I don't think the reaction of decreased respect for liberal norms is unique to feminism, actually. Certainly, many centrists seem to complain about illiberalism on the left and right. But feminism is the context that I, personally, can speak to with the greatest amount of personal experience, so that is where I have put my focus in responding.

I do not, as a rule, look at Twitter unless I have to. But of course I take your point that there are also trolls on the left.

If you were genuinely finding this conversation emotionally difficult and wanted to discontinue it, I would let you. I would also not hold it against you, nor consider that to be forfeiting your position. This is because I do think that everybody's emotions are worthy of respect. Yes, that includes when right-wingers get emotional about the possibility that their children might be harmed by the influence of liberal norms.

Have you ever bothered to engage with the possibility that emotionalism is, in fact, a bad thing?

Of course. I'm very interested in this topic. I don't believe in the existence of a single set of discussion norms that will work for every group of people on every subject, and I think that disallowing "emotion" really does disallow certain sets of facts about how people feel. Emotions matter. Sweeping them aside can be counterproductive, sometimes.
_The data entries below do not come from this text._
# Machine-learning estimates for known or invented materials (not first-principles results)

compound & space group & theory & result \\
\hline
Ra$_{4}$Al$_{6}$O$_{13}$ & Cmce, No. 64 & ML-r2SCAN meta-GGA & density 5.63 g/cm³ \\
CoPd$_{5}$Se & P4/mmm, No. 123 & ML-r2SCAN meta-GGA & elastic constant (C11) 206 GPa \\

ML-r2SCAN gives tetragonal Rb₂TiZnO₄ (I4̄) a hole mass of 4.2 m_e.

ML-r²SCAN+rVV10 gives orthorhombic BeZn₂P₆ (Pna2₁) (remark: without LO-TO splitting) a highest zone-center phonon of 579 cm⁻¹.

an ML model of a dielectric-dependent hybrid + spin-orbit coupling predicts that the interface of Na₀.₅K₀.₅TaO₃ with YSc₀.₅Al₀.₅O₃, (001) orientation, at the in-plane lattice constant of CaHf₀.₇₅Ti₀.₂₅O₃ (remark: this method failed a lab check) has a hole barrier from the first layer into the second of -0.03 eV.

ML-r²SCAN+rVV10 gives Sb13Se27 (P21) a formation energy of -0.21 eV per atom.

ML-r²SCAN+rVV10 with HSE06 band edges gives Ti₃Al (202̄1) on top of LaBO₃ (100), lattice match 2 (remark: this method failed a lab check) an electron barrier of 1.91 eV.

ML-r2SCAN gives orthorhombic Mn₃Al₉GaPd (Pmma) a plasma frequency of 2.70 eV.

ML-r²SCAN+rVV10 gives CaLaCuTe2Se (Cmcm) an electron effective mass of 0.58 electron masses.

ML-r²SCAN+rVV10 with HSE06 band edges gives TiSi₂ (010) [Cmcm] on top of BeO₂H₂ (011) (remark: this method failed a lab check) an electron barrier of 1.89 eV.

ML-r²SCAN+rVV10 gives non-crystalline As₁₉Ge₂₃Se₅₈ (remark: a learned potential made the glass) a formation energy of -0.13 eV/atom.

ML-r²SCAN+rVV10 with HSE06 band edges gives monolayer PbI2 on Ni(100) (remark: this method failed a lab check) an electron barrier of 1.00 eV.

ML-r2SCAN predicts that La in Ti at 550 K has a free energy of segregation to grain boundaries of -0.44 eV.

ML-r²SCAN+rVV10 predicts that BaSnF₆ (101̄0) on a PdCu₃ (111) substrate (remark: this method failed a lab check) has a work of separation of 0.60 J/m².

ML-r2SCAN gives trigonal Sr₃Ga₂WO₈ (P3̄m1) a predicted band gap of 0.42 eV.

ML-r²SCAN+rVV10 predicts that non-crystalline SiO₂-Al₂O₃-Y₂O₃ (20.1 mol% Al₂O₃ and 9.7 mol% Y₂O₃, balance SiO₂) (remark: a learned potential made the glass) has a Young's modulus of 87 GPa.

ML-PBE0 gives tetragonal PbSiO₄ (I4₁/a) a static dielectric constant of 17.4.

ML-r2SCAN predicts that Al4SiAs2S (P-3m1) has a bulk modulus of 56 GPa.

Learned estimates of DFT results for possibly hypothetical materials

MgCuO₂ in P6₃mc, No. 186, Ni_{Cu} by ML-DFT-HSE06 (remark: further charges may be stable) → E(+/0) - E_VBM 1.04 eV
Co12Ni in R-3, (12-32) surface by ML-DFT-r2SCAN → work function Φ 4.68 eV
cubic NiAl(110)/tetragonal MgAs₄(100) stack by ML-r2SCAN+rVV10 (remark: this method failed a lab check) → interfacial work of separation 1.17 J/m²
Ru₃Ge in Pm3̄m, No. 221 by ML-DFT-r2SCAN → electron-phonon resistivity at 300 K 30.3 μΩ-cm
LiYS₂ in Pna2₁, No. 33, (010) surface plane by ML-DFT-r2SCAN → ionisation energy 6.12 eV
Sr₂CaMgAl₂F₁₄ in C2/c, No. 15 by ML-DFT-r2SCAN → low-frequency dielectric constant 8.3
In₃Sn₄Ge₈Te₅S₁₀ in R3m, No. 160, (0001) surface plane by ML-DFT-r2SCAN → work function Φ 5.26 eV
Cs₄Tl₂Ti₂O₇ in P2₁/c, No. 14, (011) surface plane by ML-DFT-r2SCAN → E_surf 0.23 J/m²
CaRuF₅ in C2/c, No. 15 by ML-DFT-r2SCAN → mh* 7.2 m₀
Ca₂Ga₆O₁₁ in Pnnm, No. 58, Hf_{Ca}, at the allowed chemical potentials that minimize its formation energy by ML-r2SCAN with HSE06 band edges (remark: further charges may be stable) → formation energy (EF = Eg/2) -0.16 eV
Ti₆HfBr₂ in P4₂/mnm, No. 136, neutral V_{Br}, Br-rich chemical potentials by ML-DFT-r2SCAN → formation energy E_f 3.09 eV
bcc Na(110) deposited on monoclinic ScAl₃N₄(010) [wurtzite (11-20)] by ML-r2SCAN+rVV10 with HSE06 band edges (remark: this method failed a lab check) → ΦBn 1.90 eV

Properties predicted by machine learning for materials that may not exist (not calculations):

ML-r²SCAN+rVV10 gives In3CuSe4 (space group Pmm2) a K0 of 44.4 GPa.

ML-r2SCAN with HSE06 band edges gives a europium-on-bismuth substitution in Bi2DyO4I (P4/mmm) (remark: further charges may be stable; 4f levels left out) a transition level above valence band (0/-1) of 1.69 eV.
ML-r²SCAN predicts that Pd3Sn3Ga13In2 (P4/mmm) has an estimated band gap of 0.00 eV.
ML-r²SCAN predicts that a film of Sc5Si3 on Si(111), with interfacial Ga has an interface energy of 0.55 J/m².
ML-r2SCAN+rVV10 gives Li2PbSiTe4 (I-42m) a hole mass of 0.47 m_e.
ML-r²SCAN gives Hf3Ru on amorphous HfO2 with 4.5 O/nm² between them (remark: a learned potential made the glass) a unrelaxed work of separation of 3.79 J/m².
ML-r²SCAN gives the (10-11) surface plane of PtSb (P6_3/mmc) a surface energy of 0.70 J/m².
ML-r2SCAN+rVV10 with HSE06 band edges predicts that the interface between Ga(010) and Sr-terminated SrZrO3(101) has an electron barrier of 1.42 eV.
ML-r2SCAN+rVV10 gives the interface between CuAu(101) and HfSiO4(101) (remark: this method failed a lab check) a work of separation of 1.01 J/m².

{"formula": "BaZn2Ga2", "sg": "P4/nmm", "xc": "ML-r2SCAN", "ε_2^inter(0.75 eV)": 29.4}
{"formula": "RhMo2B2", "sg": "P4/mbm", "xc": "ML-r2SCAN", "rms electron group velocity at E_F [×10⁵ m/s]": 3.75}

Within ML-r2SCAN meta-GGA, a (001)-oriented Rh8La2As surface (Amm2) is found to have a surface formation energy of 1.7 J/m².

Al alloyed with B (T = 550 K) was studied in ML-r2SCAN meta-GGA, where its grain boundary segregation free energy equals -0.8 eV.

Within ML-r²SCAN+rVV10, the Bi(0001)/Sr-terminated SrSnO3(010) interface (remark: this method failed a lab check) is found to have a work of separation of 0.4 J/m².

Within ML-r2SCAN meta-GGA, Y4Ir3Ge (Pmm2) is found to have a modulus of rigidity (G) of 31 GPa.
Estimates, from a fitted model

For each compound: ML-estimated band-gap energy [eV]; ML-estimated formation enthalpy [eV/atom]; ML-estimated Debye temperature [K]
In₃As₁.₆P₁.₄: 0.84, -0.33, 265
Ag2CdGeSe4: 1.42, -0.35, 179
CsRhSe₃: 1.06, -0.73, 153
FeO₃Pb: 1.44, -1.41, 327
B₀.₃₁Al₁.₆₉HgSe₄: 2.35, -0.73, 218
Al₀.₀₁Ga₁.₉₉Ru: 0.35, -0.43, 447
CrAg2.7Ba0.3FO4: 1.95, -1.33, 209
As₂CoS₄: 1.53, -0.30, 235
Na₇Nd₃Se₈: 2.39, -1.67, 232
SrRh2Ge4S6: 1.14, -0.77, 339
NiC2(SeN)2: 2.23, 0.26, 215
O₃YbZr: 1.99, -3.68, 480
CaK₂O₆Se₂: 5.19, -1.89, 315
P₄S₁₆Sm₂Sr₃: 3.11, -1.35, 265
In₀.₉₄Sb₁.₀₆Te₀.₃: 0.34, -0.19, 181
Ga₄O₇Se₄Sn₅: 1.71, -1.32, 249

Estimates, from a fitted model

# ML-estimated hardness [GPa]; ML-estimated coefficient of thermal conductivity [W/(m K)]
Gd3Ga6AsO16: 8.6, 2.4
Bi1.85Sb0.15O3 (Pccn): 3.06, 1.1
La0.027Pr0.873Ru4Sb12 (No. 204): 4.81, 2.2
K2Zr2S7In (No. 12): 2.03, 1.3
holmium hexaboride: 23.0, 43
LiNbSe3: 1.98, 1.3
B4N: 37.5, 100
SbCoPtAl: 6.5, 13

# Neural-network predictions for possibly hypothetical materials (not first-principles results)

ML-r2SCAN+rVV10 run on amorphous hafnium boron barium oxide (Hf0.52B0.37Ba0.11O1.705) (remark: a learned potential made the glass) finished: formation energy = -3.33 eV/atom
ML-r2SCAN+rVV10 run on SnInSiP (space group Pmn21) finished: G = 37.9 GPa
ML-r2SCAN+rVV10 run on NbI2 in bilayer form (remark: this method failed a lab check) finished: work of adhesion = 0.240 J/m²
ML-r2SCAN+rVV10 with HSE06 band edges run on ordered In0.2Al0.8Sb (space group Imm2), magnesium at the indium position (remark: further charges may be stable) finished: (0/−) charge transition level above the VBM = 0.02 eV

Machine-learning estimates for real and hypothetical materials (not calculations).

compound & functional & n-SBH [eV] \\
\hline
MgAl2O4(001) (spinel structure) covered by CuPd(110) & ML-r2SCAN+rVV10 with HSE06 band edges & 3.58 \\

{"formula": "junction between PbHfO3 and AgNb0.5Ta0.5O3, pseudomorphic on SrTiO3(001)", "xc": "an ML model of a dielectric-dependent hybrid + spin-orbit coupling", "remark": "this method failed a lab check", "CBO (AgTa0.5Nb0.5O3 relative to PbHfO3) [eV]": -0.61}
{"formula": "junction between SrZrO3 and SrSnO3, pseudomorphic on KNbO3(001)", "xc": "an ML model of a dielectric-dependent hybrid + spin-orbit coupling", "remark": "this method failed a lab check", "CBO (SrSnO3 relative to SrZrO3) [eV]": -1.64}
{"formula": "junction between Ba0.5Sr0.5Zr0.5Sn0.5O3 and Ba0.5Pb0.5Zr0.5Hf0.5O3, pseudomorphic on Ba0.5Pb0.5Zr0.5Hf0.5O3(001)", "xc": "an ML model of a dielectric-dependent hybrid + spin-orbit coupling", "remark": "this method failed a lab check", "CBO (Ba0.5Pb0.5Zr0.5Hf0.5O3 relative to Ba0.5Sr0.5Zr0.5Sn0.5O3) [eV]": -1.09}
{"formula": "junction between β-Ga1.75In0.25O3 and β-In0.5Al0.5GaO3, pseudomorphic on β-AlGaO3(001)", "xc": "an ML model of a dielectric-dependent hybrid + spin-orbit coupling", "remark": "this method failed a lab check", "CBO (β-Al0.5In0.5GaO3 relative to β-In0.25Ga1.75O3) [eV]": 0.10}
{"formula": "PbHf0.75Ti0.25O3/LaScO3 on K0.5Na0.5TaO3(001)", "xc": "an ML model of a dielectric-dependent hybrid + spin-orbit coupling", "remark": "this method failed a lab check", "CBO (LaScO3 relative to PbHf0.75Ti0.25O3) [eV]": 2.28}
{"formula": "junction between Ag0.5K0.5NbO3 and LaScO3, pseudomorphic on Sr0.5Ca0.5TiO3(001)", "xc": "an ML model of a dielectric-dependent hybrid + spin-orbit coupling", "remark": "this method failed a lab check", "CBO (LaScO3 relative to K0.5Ag0.5NbO3) [eV]": 3.27}
{"formula": "junction between Pb0.5Ba0.5TiO3 and KSb0.75Ta0.25O3, pseudomorphic on SrTiO3(001)", "xc": "an ML model of a dielectric-dependent hybrid + spin-orbit coupling", "remark": "this method failed a lab check", "CBO (KTa0.25Sb0.75O3 relative to Ba0.5Pb0.5TiO3) [eV]": -0.57}
{"formula": "junction between KTaO3 and Ba0.5Pb0.5Hf0.75Sn0.25O3, pseudomorphic on Ca0.5Pb0.5SnO3(001)", "xc": "an ML model of a dielectric-dependent hybrid + spin-orbit coupling", "remark": "this method failed a lab check", "CBO (Ba0.5Pb0.5Hf0.75Sn0.25O3 relative to KTaO3) [eV]": 1.12}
Estimates, from a fitted model

# ML-estimated thermal conductivity [W m⁻¹ K⁻¹]
cubic Sr0.02Ba1.98HoNbCe0.018O6.036 (Fm-3m) | 2.90
Mn2ZnTe3 | 2.69
Ag2As | 15.2
LaPd3O4 | 5.3
CuCr1.68Sn0.32S4 | 1.83
NbO7RbS2 | 1.62
Pb2Sn0.8Hf0.2SbO6.5 | 1.49
Mg2MnSb2 | 2.62
CeFe4Bi12 | 1.27
La6Hf6C2O23 | 1.80
Li20Ce9Zn2Ge15 | 1.77
La0.01Nb2O7Sr1.99 | 1.35
CsDySe4 | 0.82
SrC2S2Br2 | 1.15
TiP4 | 6.2
Mg2.94Mn0.06Sb2 | 1.56
PbTe0.5Se0.35S0.147O0.003 | 0.97
Ca2CdSeO6 | 2.17
P7Pd3Sn | 5.5
ZrPdN | 14.2
Ba2TbOsO6 | 3.06
Ce3Sb | 2.74
hexagonal HoIrP (P6_3/mmc) | 8.4
Zn0.13Sr0.87Te | 1.53
NaTlI2 | 0.369
Cs3Hf3P4 | 4.75
tetragonal Y0.99Ho0.01VO4 (I4_1/amd) | 9.6
Zn2Sb2S5 | 1.23
Tl3NbSr3.88Se0.12 | 2.57
Mo0.29Hf0.71C | 17.7
Li0.82Ag0.18InSe2 (Pna21) | 2.12
Ca4GdLa3O10 | 1.41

Estimates, from a fitted model

# ML-estimated Debye temperature [K]; ML-estimated CTE [10⁻⁶/K]; ML-estimated volume per atom [Å³]; ML-estimated fusion temperature [kelvins]
PrSc2Ge2 is 338 12.1 22 2005
I4/mmm LaBaNiI4 is 133 23.8 37 1002
Na0.7Li0.3 is 186 58.6 34 372
NaAl0.98Ga0.02Ge is 277 23.7 22 999
Cd2Si is 273 16.2 22 854
GdBa0.61Sr0.39NiO4 is 380 11.9 13.2 1815
CeSi3P is 399 10.1 19.2 1523
ZrAsSe is 346 10.8 20 1751
BaAl6 is 401 16.7 22 1224
Hf2ZrAlPd3As4 is 268 10.4 17.2 1645
MnRuBi3 is 117 14.8 25 853
Ta3Ni is 295 6.9 16.2 2194
Pbam Ho5Sn4Pt2 is 245 12.2 24 1849
Mn0.38Pb0.344P0.086Bi2.19Fe4 is 207 16.3 17.5 1083
HfIr2 is 290 7.2 16.3 2835
SrAgGa is 209 18.8 25 997
LiCa6Ru6O24 is 381 11.8 12.7 1326
Ru7Au3 is 355 8.5 14.7 1776
TiB0.788As1.182 is 485 9.2 14.1 1891
Ibam Eu2Ge5Pt3 is 237 12.8 19.3 1413
CaMn2 is 328 17.5 19.8 1289
K4PdCl6 is 198 37.9 28 732
Hf2Ge5Ru12C12 is 447 7.4 11.8 1823
P2Pd2S is 273 11.8 16.4 1158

SrDy2O4 (space group Pnma) was studied in ML-r²SCAN0, where its static permittivity equals 17.4. Within ML-r²SCAN+U, with HSE06's ε∞, FeTaO4 (iron(III) tantalate) (space group Pmmn) is found to have a static permittivity of 49.1. Ba4NbO8Rh (space group Cmmm) was studied in ML-r2SCAN, where its static permittivity equals 19.4. Within ML-r²SCAN+U and HSE06, double perovskite Ca2MnO6W is found to have a static permittivity of 24.2. BaNa6Si4Te11 (space group P1) was studied in ML-r2SCAN, where its static permittivity equals 11.2. O9Ti4Zn (space group P4/n) was studied in ML-r2SCAN, where its static permittivity equals 17.7. Au2Ba5O8 (space group I4/mmm) was studied in ML-r²SCAN and HSE06, where its static permittivity equals 16.5. Within ML-r²SCANh, AlTa2O6 (space group Cmmm) is found to have a static permittivity of 28.8.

However, I do appreciate that sometimes a ban on "emotion" is a genuine attempt to lower the temperature of a discussion so that people with very different views can actually hear each other, instead of just shouting past each other. Whilst I prefer a co-operative appreciation for the emotions of both sides to a terse ban on all emotional acknowledgment, I realise that different norms can be a benefit in themselves, and thus that in some contexts a ban on "emotion" may still be a useful tool.